**Problem details:** Every line below from the one containing "[AM05] Ta2O5 (ditantalum" through the one containing "Ba4SiI3; #13; -; r2SCAN+rVV10; 43" must be transcribed exactly. Omit all lines outside that stretch.

[Saved entries]
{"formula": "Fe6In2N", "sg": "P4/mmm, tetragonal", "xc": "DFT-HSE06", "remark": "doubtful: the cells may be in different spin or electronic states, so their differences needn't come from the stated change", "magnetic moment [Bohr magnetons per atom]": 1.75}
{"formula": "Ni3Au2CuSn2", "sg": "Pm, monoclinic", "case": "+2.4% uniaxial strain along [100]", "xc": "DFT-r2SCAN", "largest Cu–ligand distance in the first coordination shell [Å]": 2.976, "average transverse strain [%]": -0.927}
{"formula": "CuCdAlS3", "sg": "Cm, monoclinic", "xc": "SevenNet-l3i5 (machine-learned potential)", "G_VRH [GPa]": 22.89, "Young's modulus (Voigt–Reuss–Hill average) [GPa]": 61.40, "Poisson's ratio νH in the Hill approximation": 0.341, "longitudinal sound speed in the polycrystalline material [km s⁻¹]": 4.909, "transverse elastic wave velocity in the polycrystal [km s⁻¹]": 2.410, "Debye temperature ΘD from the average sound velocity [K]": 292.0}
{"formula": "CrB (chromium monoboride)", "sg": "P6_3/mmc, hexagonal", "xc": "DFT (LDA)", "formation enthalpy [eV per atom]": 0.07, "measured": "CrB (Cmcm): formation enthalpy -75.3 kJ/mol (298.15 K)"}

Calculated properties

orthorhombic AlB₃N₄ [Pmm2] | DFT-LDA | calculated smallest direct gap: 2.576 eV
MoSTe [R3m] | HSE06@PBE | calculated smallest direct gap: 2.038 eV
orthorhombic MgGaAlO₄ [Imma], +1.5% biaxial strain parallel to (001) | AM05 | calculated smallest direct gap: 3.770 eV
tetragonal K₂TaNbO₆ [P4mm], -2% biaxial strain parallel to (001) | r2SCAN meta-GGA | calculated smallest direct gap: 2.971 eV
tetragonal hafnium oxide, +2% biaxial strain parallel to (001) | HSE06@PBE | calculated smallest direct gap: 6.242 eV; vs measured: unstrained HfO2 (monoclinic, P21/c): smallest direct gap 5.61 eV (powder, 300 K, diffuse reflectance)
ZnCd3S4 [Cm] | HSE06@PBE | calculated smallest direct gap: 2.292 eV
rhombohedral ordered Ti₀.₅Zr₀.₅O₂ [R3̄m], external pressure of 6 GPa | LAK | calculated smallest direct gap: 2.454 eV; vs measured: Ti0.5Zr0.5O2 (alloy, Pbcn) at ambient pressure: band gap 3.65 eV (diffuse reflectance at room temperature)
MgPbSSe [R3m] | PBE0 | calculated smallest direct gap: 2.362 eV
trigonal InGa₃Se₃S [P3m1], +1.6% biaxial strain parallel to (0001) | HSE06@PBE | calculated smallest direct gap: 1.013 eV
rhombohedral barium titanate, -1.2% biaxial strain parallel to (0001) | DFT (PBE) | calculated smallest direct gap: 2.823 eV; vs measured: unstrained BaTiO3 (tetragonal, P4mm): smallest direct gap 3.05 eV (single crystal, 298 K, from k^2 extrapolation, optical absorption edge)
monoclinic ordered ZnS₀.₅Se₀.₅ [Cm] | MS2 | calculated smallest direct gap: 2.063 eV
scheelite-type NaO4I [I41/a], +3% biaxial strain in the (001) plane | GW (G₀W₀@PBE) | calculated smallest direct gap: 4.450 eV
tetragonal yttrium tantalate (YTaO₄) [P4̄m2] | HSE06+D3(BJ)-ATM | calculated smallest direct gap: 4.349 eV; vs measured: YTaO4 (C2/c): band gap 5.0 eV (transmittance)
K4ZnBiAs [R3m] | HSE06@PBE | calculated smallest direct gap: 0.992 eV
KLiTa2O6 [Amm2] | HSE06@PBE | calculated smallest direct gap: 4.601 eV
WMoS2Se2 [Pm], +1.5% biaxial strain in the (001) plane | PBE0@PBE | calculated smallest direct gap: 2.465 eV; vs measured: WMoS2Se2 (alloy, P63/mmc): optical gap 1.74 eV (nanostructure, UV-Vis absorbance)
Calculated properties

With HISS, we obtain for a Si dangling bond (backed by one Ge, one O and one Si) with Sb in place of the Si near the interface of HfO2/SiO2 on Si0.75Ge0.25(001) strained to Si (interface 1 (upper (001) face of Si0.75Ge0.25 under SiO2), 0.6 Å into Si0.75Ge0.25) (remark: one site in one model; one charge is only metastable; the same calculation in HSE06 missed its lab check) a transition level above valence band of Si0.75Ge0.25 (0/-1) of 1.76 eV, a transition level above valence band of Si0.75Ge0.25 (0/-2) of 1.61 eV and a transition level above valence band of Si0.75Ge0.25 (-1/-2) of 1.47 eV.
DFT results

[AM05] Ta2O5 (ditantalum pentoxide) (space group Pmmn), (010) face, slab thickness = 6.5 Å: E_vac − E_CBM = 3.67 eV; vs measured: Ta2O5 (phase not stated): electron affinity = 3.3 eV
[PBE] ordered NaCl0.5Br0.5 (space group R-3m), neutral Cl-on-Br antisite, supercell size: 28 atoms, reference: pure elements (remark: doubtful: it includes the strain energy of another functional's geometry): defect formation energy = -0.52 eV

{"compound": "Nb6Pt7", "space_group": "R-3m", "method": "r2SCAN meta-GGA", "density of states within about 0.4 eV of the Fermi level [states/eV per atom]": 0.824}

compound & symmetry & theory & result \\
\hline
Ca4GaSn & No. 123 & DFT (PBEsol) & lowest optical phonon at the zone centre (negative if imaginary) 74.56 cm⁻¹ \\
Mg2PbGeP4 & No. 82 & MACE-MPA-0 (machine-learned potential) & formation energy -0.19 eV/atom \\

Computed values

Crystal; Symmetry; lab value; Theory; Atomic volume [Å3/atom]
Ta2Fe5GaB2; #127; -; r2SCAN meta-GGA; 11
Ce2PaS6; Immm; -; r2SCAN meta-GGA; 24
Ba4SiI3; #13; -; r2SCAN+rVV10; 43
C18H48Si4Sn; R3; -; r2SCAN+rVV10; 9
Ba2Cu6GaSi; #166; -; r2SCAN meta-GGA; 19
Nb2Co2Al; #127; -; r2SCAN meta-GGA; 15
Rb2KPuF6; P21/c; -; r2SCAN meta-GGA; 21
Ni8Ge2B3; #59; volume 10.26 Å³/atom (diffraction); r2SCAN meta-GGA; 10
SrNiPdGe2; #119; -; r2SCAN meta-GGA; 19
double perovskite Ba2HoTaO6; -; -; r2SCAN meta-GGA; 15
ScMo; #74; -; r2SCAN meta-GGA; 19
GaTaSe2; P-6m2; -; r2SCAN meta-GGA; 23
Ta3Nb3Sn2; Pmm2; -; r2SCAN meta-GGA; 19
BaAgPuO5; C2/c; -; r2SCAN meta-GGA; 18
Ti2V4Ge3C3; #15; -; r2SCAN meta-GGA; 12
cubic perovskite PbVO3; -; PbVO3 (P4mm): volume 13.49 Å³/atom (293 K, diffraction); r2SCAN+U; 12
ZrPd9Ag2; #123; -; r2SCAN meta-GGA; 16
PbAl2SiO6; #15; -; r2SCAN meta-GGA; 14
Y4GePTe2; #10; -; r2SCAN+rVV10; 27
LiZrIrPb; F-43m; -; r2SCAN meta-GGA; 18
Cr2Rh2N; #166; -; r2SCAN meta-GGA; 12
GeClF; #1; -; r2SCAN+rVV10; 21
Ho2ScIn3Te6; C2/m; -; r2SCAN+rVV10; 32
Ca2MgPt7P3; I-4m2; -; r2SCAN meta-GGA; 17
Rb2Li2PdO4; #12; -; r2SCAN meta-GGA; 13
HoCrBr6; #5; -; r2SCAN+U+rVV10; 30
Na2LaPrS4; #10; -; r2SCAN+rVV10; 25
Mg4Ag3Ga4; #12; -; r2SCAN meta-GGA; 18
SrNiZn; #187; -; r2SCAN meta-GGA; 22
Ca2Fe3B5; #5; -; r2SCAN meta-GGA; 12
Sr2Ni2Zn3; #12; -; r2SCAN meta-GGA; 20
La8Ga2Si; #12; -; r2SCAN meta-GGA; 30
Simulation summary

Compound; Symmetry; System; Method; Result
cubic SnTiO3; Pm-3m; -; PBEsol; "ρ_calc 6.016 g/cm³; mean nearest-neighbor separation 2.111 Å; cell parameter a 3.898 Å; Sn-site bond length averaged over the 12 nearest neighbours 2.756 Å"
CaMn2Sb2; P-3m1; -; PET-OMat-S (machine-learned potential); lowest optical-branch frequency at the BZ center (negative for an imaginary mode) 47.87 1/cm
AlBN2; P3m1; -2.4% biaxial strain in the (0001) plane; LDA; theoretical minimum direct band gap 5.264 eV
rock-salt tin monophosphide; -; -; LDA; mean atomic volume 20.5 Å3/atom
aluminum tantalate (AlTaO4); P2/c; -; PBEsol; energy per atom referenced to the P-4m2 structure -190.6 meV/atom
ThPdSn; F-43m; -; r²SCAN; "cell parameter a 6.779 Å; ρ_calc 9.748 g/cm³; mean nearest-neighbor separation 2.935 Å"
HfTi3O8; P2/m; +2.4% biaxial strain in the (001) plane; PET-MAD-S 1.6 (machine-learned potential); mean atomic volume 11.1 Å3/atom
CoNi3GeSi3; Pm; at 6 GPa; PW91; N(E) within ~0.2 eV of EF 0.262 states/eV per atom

**Answer for the task:**
[AM05] Ta2O5 (ditantalum pentoxide) (space group Pmmn), (010) face, slab thickness = 6.5 Å: E_vac − E_CBM = 3.67 eV; vs measured: Ta2O5 (phase not stated): electron affinity = 3.3 eV
[PBE] ordered NaCl0.5Br0.5 (space group R-3m), neutral Cl-on-Br antisite, supercell size: 28 atoms, reference: pure elements (remark: doubtful: it includes the strain energy of another functional's geometry): defect formation energy = -0.52 eV

{"compound": "Nb6Pt7", "space_group": "R-3m", "method": "r2SCAN meta-GGA", "density of states within about 0.4 eV of the Fermi level [states/eV per atom]": 0.824}

compound & symmetry & theory & result \\
\hline
Ca4GaSn & No. 123 & DFT (PBEsol) & lowest optical phonon at the zone centre (negative if imaginary) 74.56 cm⁻¹ \\
Mg2PbGeP4 & No. 82 & MACE-MPA-0 (machine-learned potential) & formation energy -0.19 eV/atom \\

Computed values

Crystal; Symmetry; lab value; Theory; Atomic volume [Å3/atom]
Ta2Fe5GaB2; #127; -; r2SCAN meta-GGA; 11
Ce2PaS6; Immm; -; r2SCAN meta-GGA; 24
Ba4SiI3; #13; -; r2SCAN+rVV10; 43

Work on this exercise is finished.